::: Document text :::

Removing character accents

Avalon Internet web development


Removing Character Accents

A Workaround for Google Maps' Inability to Handle Them

by Beryl Magilavy

Google Maps appears to be unable to accept accented characters, which really cuts into its mapping usefulness in the very many countries whose languages use them.

Until this has been resolved in a future version of Google Maps, I have found that stripping off the accents gets the mapping software working fine. The following PHP function does this. You can see it working by clicking the map link on one of the Private List pages with accents in the address, for instance the page for the hôtel Heidelbach, in Paris, an address on Avenue d'Iéna.

For UTF-8, the function should be modified to use the UTF-8-specific multibyte-string-splitting function at the bottom of the page.

The odd-looking characters are what the preceding multibyte letters look like entered by an ASCII editor. It can be useful to have this collection if your copy of phpMyAdmin refuses to save extended characters properly UTF-8 encoded, even though it seems to be configured to do so. Sometimes it is easiest to use it for changing just one or two words, and having the code reference allows entry of accented characters that will print properly on a UTF-8 page.

Note this is a function instead of a class because of the incompatibility of the object structure between PHP4 and PHP5. It was written to be usable by both.

:::

Activity:
Use the page on removing character accents to answer these questions.
1. What appears to be unable to accept accented characters?
2. In which city is the hôtel Heidelbach, whose page is given as an instance?
3. Which two versions of PHP was the function written to be usable by?

::: Data excerpt :::

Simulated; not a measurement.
{"formula": "Zr2Rh2BiSb", "space_group": "Pm", "property": "band gap", "method": {"name": "HSE06, without phonons or spin–orbit coupling, but for the values that name the coupling", "program": "dft", "known_error": "In our tests on 13 compounds of Ru, Rh or Os without moments, to which it gave under 2.3 eV, HSE06's gap was always wider than the measured one, by 0.35 eV on average."}, "notes": ["The change that spin–orbit coupling makes to the gap is from HSE06 made self-consistent with it.", "Coordinates of k are in the reciprocal axes of the conventional cell."], "structure": {"cell": {"a": 11.001, "b": 4.489, "c": 11.008, "beta": 109.49}, "sites": [["Zr", "1a", 0, 0, 0], ["Zr", "1a", 0.2469, 0, 0.751], ["Zr", "1a", 0.4973, 0, 0.5025], ["Zr", "1a", 0.749, 0, 0.2564], ["Zr", "1b", 0.1233, 0.5, 0.3808], ["Zr", "1b", 0.374, 0.5, 0.1274], ["Zr", "1b", 0.6212, 0.5, 0.8754], ["Zr", "1b", 0.8747, 0.5, 0.6269], ["Rh", "1a", 0.002, 0, 0.7516], ["Rh", "1a", 0.2466, 0, 0.5059], ["Rh", "1a", 0.5029, 0, 0.257], ["Rh", "1a", 0.7479, 0, 0.0019], ["Rh", "1b", 0.1245, 0.5, 0.1226], ["Rh", "1b", 0.3694, 0.5, 0.8734], ["Rh", "1b", 0.6183, 0.5, 0.6232], ["Rh", "1b", 0.8742, 0.5, 0.3834], ["Bi", "1a", 0.2483, 0, 0.2532], ["Bi", "1a", 0.4979, 0, 0.0028], ["Bi", "1a", 0.7484, 0, 0.7513], ["Bi", "1b", 0.8741, 0.5, 0.1286], ["Sb", "1a", 0.9983, 0, 0.5031], ["Sb", "1b", 0.1236, 0.5, 0.8762], ["Sb", "1b", 0.3723, 0.5, 0.6271], ["Sb", "1b", 0.6235, 0.5, 0.3784]], "relaxed_in": "r²SCAN", "starting_structure": "a calculated one from the Open Quantum Materials Database"}, "values": {"band_gap_eV": 1.42, "gap_type": "direct", "valence_top_at": "Γ", "conduction_bottom_at": "Γ", "least_direct_gap_eV": 1.42, "band_gap_with_spin_orbit_eV": 1.34, "least_direct_gap_with_spin_orbit_eV": 1.34}, "ground_state": {"method": "r²SCAN", "program": "dft", "energy_above_hull_meV_per_atom": 1, "band_gap_eV": 1.21, "band_gap_with_spin_orbit_eV": 1.14, "magnetic_order": "none"}, "notes_on_the_results": {"notes": ["The conduction bands are as low at the zone-boundary point k = (0, 0.5, 0), to within 0.01 eV."]}, "run_times": {"this_property": ["HSE06 single point with band energies (24 atoms, 48 k-points, bands at 4 k-points): 86 s on 32 vCPUs (AMD EPYC).", "HSE06 single point (24 atoms, 12 k-points): 33 s on 16 vCPUs (AMD EPYC).", "HSE06+SOC single point (24 atoms, 12 k-points): 3.3 min on 32 vCPUs (AMD EPYC).", "Together these used 2.7 vCPU-hours."]}}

:::

Response box:
1. Google Maps.
2. Paris.
3. PHP4 and PHP5.